Pegs and accessories
The pegs are - weirdly - the worst and best part of the tent. At first glance the triangular/Y- section alloy units with neat serrations to trap guylines look excellent - strong but light, with neat cord loops to help extraction.
However, the tops of the pegs are left slightly rounded, but open profile, making them exceedingly sharp. This is initially obvious when trying to push them into the compacted earth, a problem easily offset by using a handy stick to protect our palms.
However, walking past the tent in flip-flops and cack-handedly standing on a peg results in a deep puncture wound in the foot - boots are mandatory here if you’re the type of person to trip on a guyline.
This is a shame, as the pegs are otherwise excellent, and perform well through a windy night. A new set of less fierce pegs will be packed next time!
Shockingly, we’ve been rain-free so far in testing the Sea to Summit Alto TR1, but the seam-taped Silicone / Polyether Polyurethane coated 15D nylon rain fly looks very much up to the job, and although (inevitably) lightweight, it’s not as gossamer-thin as some ultralight tents we’ve used.
Similarly, the deep 15D nylon tub floor is rated to 1200mm hydrostatic head, and although it’s best used with a footprint on rougher surfaces, it’s OK on the grassy terrain we’ve tested so far, and less lightweight than some.

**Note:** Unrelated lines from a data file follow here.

Relaxed structures: Pnma Ni3B(011) on P63/mmc Ru(10-10)

2 cells of Ni3B(011) on 7 of Ru(10-10), with [100] along [1-21-3]; the film is strained by +1.8% and −1.8% in the plane and +0.3% along its normal. The learned potential PET-MAD placed the film on the substrate, for up to three pairs of terminations. DFT then relaxed up to 6 Å on each side of the interface, with the rest of the substrate held and the rest of the film rigid, and the same atoms of each slab alone.

The interface (32 B, 96 Ni and 70 Ru atoms), relaxed in r2SCAN+rVV10:
198
Lattice="2.6992 4.2669 0 -13.4958 8.5338 0 0 0 38.4" pbc="T T F"
Ru -2.698 3.196 6.864
Ru 0.001 3.196 6.864
Ru -10.796 7.463 6.864
Ru -8.096 7.463 6.864
Ru -5.397 7.463 6.864
Ru -2.698 7.463 6.864
Ru -10.796 11.73 6.864
Ru -1.348 1.063 7.525
Ru -6.746 5.33 7.525
Ru -4.047 5.33 7.525
Ru -1.348 5.33 7.525
Ru -12.144 9.597 7.525
Ru -9.445 9.597 7.525
Ru -6.746 9.597 7.525
Ru -4.05 3.199 9.049
Ru -1.35 3.199 9.049
Ru 1.349 3.199 9.049
Ru -9.448 7.466 9.049
Ru -6.749 7.466 9.049
Ru -4.05 7.466 9.049
Ru -9.448 11.732 9.049
Ru 0 1.065 9.819
Ru -8.098 5.332 9.819
Ru -5.399 5.332 9.819
Ru -2.699 5.332 9.819
Ru 0 5.332 9.819
Ru -10.797 9.598 9.819
Ru -8.098 9.598 9.819
Ru -2.7 3.2 11.403
Ru -0.001 3.2 11.403
Ru -10.797 7.466 11.403
Ru -8.098 7.466 11.403
Ru -5.399 7.466 11.403
Ru -2.7 7.466 11.403
Ru -10.797 11.733 11.403
Ru -1.357 1.061 12.164
Ru -6.75 5.342 12.163
Ru -4.055 5.335 12.171
Ru -1.348 5.336 12.158
Ru -12.145 9.599 12.179
Ru -9.444 9.602 12.167
Ru -6.749 9.602 12.181
Ru -4.061 3.207 13.739
Ru -1.358 3.198 13.723
Ru -9.44 7.472 13.737
Ru -4.051 7.48 13.727
Ru 1.341 3.198 13.759
Ru -6.731 7.477 13.756
Ru -9.453 11.725 13.755
Ru -0.02 1.062 14.494
Ru -5.407 5.346 14.508
Ru -2.687 5.341 14.483
Ru -0.016 5.342 14.505
Ru -8.074 5.351 14.52
Ru -10.795 9.596 14.521
Ru -8.103 9.598 14.514
Ru -2.708 3.197 16.029
Ru -0.037 3.202 15.98
Ru -10.782 7.468 15.959
Ru -8.073 7.5 16.047
Ru -5.377 7.491 16.028
Ru -2.728 7.481 16.031
Ru -10.826 11.701 16.081
Ru -4.005 5.297 16.701
Ru -12.212 9.531 16.711
Ru -1.347 1.056 16.801
Ru -1.396 5.351 16.842
Ru -6.725 9.649 16.781
Ru -6.749 5.407 16.913
Ru -9.436 9.589 16.96
Ni -4.248 3.345 18.249
Ni 0.492 3.508 18.327
Ni -11.085 7.719 18.297
Ni -6.397 7.675 18.284
Ni -1.844 2.973 18.471
B -2.842 6.134 18.527
Ni -8.737 7.208 18.499
B -5.536 9.455 18.664
Ni -11.466 10.237 18.741
Ni -4.913 5.84 18.755
B -1.506 1.035 18.947
Ni -3.891 8.049 18.936
B -9.56 10.559 18.89
Ni -10.634 12.528 18.889
Ni -7.672 9.643 19.125
Ni -0.844 5.383 19.211
Ni -3.084 4.64 19.882
Ni -6.958 6.045 19.934
Ni -9.828 8.891 19.943
Ni -0.075 1.875 19.981
B -0.981 3.675 20.216
B -5.138 4.599 20.249
B -7.767 7.917 20.181
B -11.88 8.962 20.229
Ni -2.2 6.936 20.513
Ni -5.864 8.502 20.518
Ni 0.928 4.243 20.608
Ni -8.918 11.289 20.598
Ni -2.381 2.426 20.919
Ni -9.158 6.674 20.934
Ni -4.588 6.427 21.025
Ni -11.277 10.724 21.055
Ni -6.387 4.589 21.802
Ni -1.512 4.839 21.773
Ni -13.103 8.877 21.824
Ni -8.234 9.109 21.767
Ni -3.937 4.285 22.146
Ni -6.948 7.02 22.147
Ni -0.2 2.776 22.183
Ni -10.657 8.585 22.176
B -3.646 2.343 22.47
B 1.67 3.382 22.524
B -10.399 6.622 22.492
B -5.087 7.633 22.506
Ni 0.789 5.157 22.835
Ni -2.939 6.671 22.828
Ni -5.955 9.408 22.815
Ni -9.679 10.948 22.866
Ni -2.163 3.199 23.52
Ni -5.165 5.913 23.518
Ni -8.911 7.466 23.52
Ni -11.913 10.18 23.518
B -0.417 1.706 23.864
B -3.07 4.984 23.868
B -7.165 5.973 23.864
B -9.818 9.251 23.868
Ni -1.186 5.571 24.195
Ni -4.194 8.284 24.195
Ni -7.934 9.838 24.195
Ni -10.942 12.551 24.195
Ni 0.147 3.482 24.562
Ni -4.443 3.718 24.564
Ni -6.601 7.749 24.562
Ni -11.191 7.985 24.564
Ni -1.685 1.65 25.41
Ni -8.433 5.917 25.41
Ni -3.574 6.153 25.413
Ni -10.322 10.42 25.413
Ni 0.767 1.351 25.782
Ni -2.242 4.063 25.78
Ni -5.981 5.619 25.782
Ni -8.99 8.329 25.78
B -5.709 3.662 26.11
B -0.359 4.652 26.108
B -12.457 7.929 26.11
B -7.106 8.918 26.108
Ni 1.738 3.723 26.458
Ni -1.265 6.438 26.455
Ni -5.01 7.99 26.458
Ni -8.013 10.705 26.455
Ni -0.479 2.954 27.127
Ni -4.225 4.501 27.127
Ni -7.227 7.221 27.127
Ni -10.973 8.768 27.127
B -2.469 3.002 27.485
B -5.12 6.278 27.485
B -9.217 7.269 27.485
B -11.868 10.545 27.485
Ni 0.483 5.304 27.812
Ni -3.236 6.89 27.812
Ni -6.265 9.571 27.812
Ni -9.984 11.157 27.812
Ni 0.226 0.775 28.18
Ni -1.951 4.798 28.179
Ni -6.522 5.042 28.18
Ni -8.699 9.065 28.179
Ni -3.747 2.942 29
Ni 1.134 3.192 29.001
Ni -10.495 7.209 29
Ni -5.614 7.459 29.001
Ni -1.283 2.655 29.352
Ni -4.299 5.356 29.351
Ni -8.031 6.922 29.352
Ni -11.047 9.623 29.351
B -1.008 0.705 29.798
B -7.756 4.972 29.798
B -2.419 5.942 29.797
B -9.166 10.209 29.797
Ni -0.39 4.99 30.041
Ni -3.325 7.815 30.04
Ni -7.138 9.257 30.041
Ni -10.073 12.082 30.04
Ni 0.518 1.554 30.852
Ni -2.532 4.201 30.851
Ni -6.23 5.821 30.852
Ni -9.28 8.468 30.851
B -0.534 3.35 31.098
B -4.605 4.38 31.097
B -7.282 7.617 31.098
B -11.353 8.647 31.097
Ni 1.364 3.817 31.37
Ni -1.514 6.732 31.37
Ni -5.384 8.084 31.37
Ni -8.262 10.999 31.37
Ni -1.783 1.954 31.561
Ni -3.879 6.108 31.559
Ni -8.531 6.221 31.561
Ni -10.627 10.375 31.559

The strained slab of Pnma Ni3B(011) alone (32 B and 96 Ni atoms), relaxed in r2SCAN+rVV10:
128
Lattice="2.6992 4.2669 0 -13.4958 8.5338 0 0 0 26.88" pbc="T T F"
Ni -4.393 3.47 6.855
Ni 0.396 3.574 6.855
Ni -11.141 7.737 6.855
Ni -6.352 7.841 6.855
Ni -1.972 2.958 7.045
Ni -4.852 5.874 7.045
Ni -8.721 7.225 7.045
Ni -11.599 10.141 7.045
B -1.576 1.043 7.326
B -8.324 5.31 7.326
B -2.951 6.338 7.327
B -9.699 10.604 7.327
Ni -0.948 5.491 7.577
Ni -4.002 8.13 7.576
Ni -7.696 9.758 7.577
Ni -10.75 12.397 7.576
Ni -0.145 1.867 8.38
Ni -3.082 4.691 8.38
Ni -6.893 6.134 8.38
Ni -9.83 8.958 8.38
B -1.043 3.731 8.6
B -5.152 4.703 8.6
B -7.79 7.998 8.6
B -11.9 8.97 8.6
Ni 0.836 4.311 9.067
Ni -2.171 7.025 9.067
Ni -5.912 8.577 9.067
Ni -8.919 11.292 9.067
Ni -2.403 2.453 9.418
Ni -4.579 6.48 9.418
Ni -9.151 6.72 9.419
Ni -11.327 10.747 9.418
Ni -6.373 4.626 10.233
Ni -1.497 4.867 10.233
Ni -13.121 8.893 10.233
Ni -8.245 9.134 10.233
Ni -0.208 2.777 10.618
Ni -3.93 4.357 10.619
Ni -6.956 7.044 10.618
Ni -10.678 8.624 10.619
Relaxed structures: Al2SeS

Sheets with different numbers of (0001) layers were taken from layered Al2SeS, stacked as in the bulk. Each sheet stands free in vacuum, and its atoms and in-plane lattice relaxed.

A sheet of Al2SeS (P63mc), 1 layer, relaxed in PBE+D3(BJ) (VASP):
4
Lattice="3.6384 0 0 -1.8192 3.1509 0 0 0 17.8105" pbc="T T F"
Se 1.819 1.05 6.496
Al 0 2.101 7.715
Al 0 2.101 10.286
S 1.819 1.05 11.315

A sheet of Al2SeS (P63mc), 2 layers, relaxed in PBE+D3(BJ) (VASP):
8
Lattice="3.637 0 0 -1.8185 3.1498 0 0 0 25.8271" pbc="T T F"
Se 1.819 1.05 6.492
Al 0 2.1 7.712
Al 0 2.1 10.281
S 1.819 1.05 11.307
Se 0 2.1 14.519
Al 1.819 1.05 15.737
Al 1.819 1.05 18.306
S 0 2.1 19.336

A sheet of Al2SeS (P63mc), 3 layers, relaxed in PBE+D3(BJ) (VASP):
12
Lattice="3.6368 0 0 -1.8184 3.1495 0 0 0 33.8437" pbc="T T F"
Se 1.818 1.05 6.5
Al 0 2.1 7.719
Al 0 2.1 10.288
S 1.818 1.05 11.314
Se 0 2.1 14.517
Al 1.818 1.05 15.734
Al 1.818 1.05 18.301
S 0 2.1 19.326
Se 1.818 1.05 22.529
Al 0 2.1 23.746
Al 0 2.1 26.315
S 1.818 1.05 27.345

Like many manufacturers, Sea to Summit recommends using a bespoke footprint to protect the tent floor on rougher ground, which is worth considering, even if you opt for a cheaper option like a tarpaulin or similar.
Even in good conditions, condensation can be a problem, and the Sea to Summit Alto TR1 has a robust solution baked in. As well as the highly-breathable mesh inner, the flysheet has a near-full-width vent concealed in the apex, which can be zipped open, or closed to suit conditions. A couple of stiffened prongs keep this tensioned nicely and open when needed, and it works very well in practice, as well as theory.
As mentioned, space in the Sea to Summit Alto TR1 is decent, both in floorspace and more usable head-and-shoulder space as promised by the Tension Ridge arrangement. We even managed to fit a full-size single mattress-style camping mat into it, so there’s masses of room for a standard ultralight mummy-style variant.
At a shade over a kilo, this is genuinely lightweight too, easily carry-able for long distances if needs be, and in context, very good value for its weight. A good-quality bivvy bag weighs in between 400 and 1,000-odd grams, and that’s a far more spartan environment to dwell in than the Sea to Summit Alto TR1, which is entirely comfortable for the solo traveller.
With its excellent build quality, clever features and seriously light packed weight, this is a fantastic tent for thru-hiking or lightning fast treks across big distances. We were also pleasantly surprised at how much living space it offered given the footprint and how well engineered it felt at this price.